I think what most impressed Jesus about the mites of our society is that they have no pretensions, partly because society will not allow them to have any. And because they have no pretensions, they are forced to trust in God in a way that the more secure will not. Those who own the bakeries don't have to pray for daily bread, my Old Testament professor used to say. We who have wealth trust all the more in it. We who have possessions are all the more possessed.
The widow had a certain knowledge that the wealthy lack. She had daily evidence of God's grace, for God provided for her well-being from day to day, from hour to hour. The wealthy might be able to give more than two mites, but they could never give up all that they had. That would make no economic sense. Indeed it doesn't. Even if Jesus were exaggerating and the widow was only giving half of what she had rather than all, it still makes no economic sense. But then very little of what Jesus calls us to makes sense.
The wisdom we all learn has to do with "a penny saved is a penny earned." It has to do with hard work and "earning a living." It has to do with making money the old fashion way, as the recently deceased actor John Houseman used to say, "We eaarrnn it."
The wisdom of the widows and the Downs Syndrome child is fundamentally different from that.

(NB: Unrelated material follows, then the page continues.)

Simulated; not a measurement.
{"formula": "Mn2FeB2", "space_group": "Cmmm", "property": "orbital make-up of the electronic states", "method": {"name": "r²SCAN, with Löwdin's projections of the states", "program": "our DFT code", "known_error": "In our tests on 61 crystals, our DFT code and VASP agreed within 0.05 eV on a centre and 1 point on a share nine times in ten, but another choice of orbitals often changes a share by 10 to 60% of itself, and typically moves a centre by 0.1 eV, or by 0.3 for an early metal's d and 0.7 for a metal's p."}, "notes": ["Our DFT code projects the states on free atoms' orbitals, made orthogonal by Löwdin's method, and our own script averages over energy, so counts and shares are approximate.", "A shell's centre is the mean energy of the middle 80% of its filled states, over all its element's atoms, and its marks are the means around their 10% and 90% points. Its count includes its share of the bonds, so a formally empty shell has one too.", "Energies are from the Fermi level, and states are counted down to −12 eV, or −17 for B 2p. A shell may have gaps between its marks, so its centre is a mean and needn't be a level. Weight in a distant band can pull a mark far out, and the centre too.", "Densities of states are of both spins, and are converged to about 5%, except beside narrow peaks and in dips. Those at the Fermi level are averaged over about 0.1 eV, so beside a steep edge they take in its tail.", "The rest of the states lies in shells that aren't named, such as most elements' outer s, or in no orbital, as between the atoms. Most metals' empty p shells aren't projected on, so their neighbours' counts and shares take in part of that weight.", "The remaining notes are on the crystal's structure and ground state.", "r²SCAN puts the magnetic metals Cr, Fe and Co too low in energy beside many of their compounds, so one that has been made can seem unstable, most of all where that element is among its competing phases.", "r²SCAN can give a metal moments that are too large, or that the real one lacks, and can choose the wrong order."], "values": {"filled_shells": {"Mn 3d": {"electrons_per_atom": 5.8, "centre_eV": -2.36, "lower_mark_eV": -5.3, "upper_mark_eV": -0.6}, "Fe 3d": {"electrons_per_atom": 6.7, "centre_eV": -2.48, "lower_mark_eV": -4.5, "upper_mark_eV": -0.8}, "B 2p": {"electrons_per_atom": 2.7, "centre_eV": -5.26, "lower_mark_eV": -9.7, "upper_mark_eV": -2.1}}, "states_at_the_fermi_level_per_eV_per_atom": 0.42, "mean_states_per_eV_per_atom_in_ranges_from_the_fermi_level": {"−1.5 to 0 eV": 0.91, "−0.3 to 0 eV": 0.43, "0 to 0.3 eV": 0.35, "0 to 1.5 eV": 0.45}, "shares_at_the_fermi_level_percent": {"Mn 3d": 55, "Fe 3d": 29, "B 2p": 10, "the rest": 6}, "states_at_the_fermi_level_per_eV_per_atom_of_its_element": {"Mn 3d": 0.57, "Fe 3d": 0.61, "B 2p": 0.11}}, "structure": {"cell": {"a": 2.926, "b": 10.662, "c": 2.905}, "sites": [["Mn", "4i", 0, 0.1406, 0], ["Fe", "2c", 0.5, 0, 0.5], ["B", "4j", 0, 0.2966, 0.5]], "relaxed_in": "r²SCAN", "starting_structure": "a calculated one from the Open Quantum Materials Database"}, "ground_state": {"method": "r²SCAN", "program": "our DFT code", "energy_above_hull_meV_per_atom": 67, "magnetic_order": "ferromagnetic"}, "notes_on_the_results": {"notes": ["Within 1.5 eV of the Fermi level the density of states, per eV and atom and averaged over about 0.1 eV, is highest (1.48) at the lower end of that range. Within 1.5 eV of the Fermi level it is lowest (0.33) at +0.20 eV.", "The remaining notes are on the crystal's structure and ground state.", "Another structure of this formula, one from Alexandria in space group P4/mbm, lies 31 meV per atom below the crystal."]}, "run_times": {"this_property": ["Our DFT code, r²SCAN single point with density of states (5 atoms, 2,028 k-points, 23×23×23 k-mesh for the density of states, spin-polarised): 37 s on 16 vCPUs (AMD EPYC)."]}}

You don't really earn a living at all, in the final analysis. Life is the unearned gift of God, nothing more. Nothing more. If life brings you good fortune, then don't hoard it, share it. Give a hunk of it away, and trust that the God who gave in the first place, will bless you again. Trust that the God of history is the God of your history and will provide in marvelous and mysterious ways.
And that simple faith will bless you a thousand times and will empower you to do incredible and strange things. It will first of all allow you to part with possessions which possess you and in a strange way allow you to enjoy them all the more.
That's finally the object of the grace-filled life. The ability to enjoy. God loves a cheerful giver. You can only enjoy the riches you have if you are willing to part with them. You can only be cheerful about what you have when you are willing to give it away. For the mystery of our blessings is this, you can only have that which you are willing to lose. You can only keep that which you are willing to let go.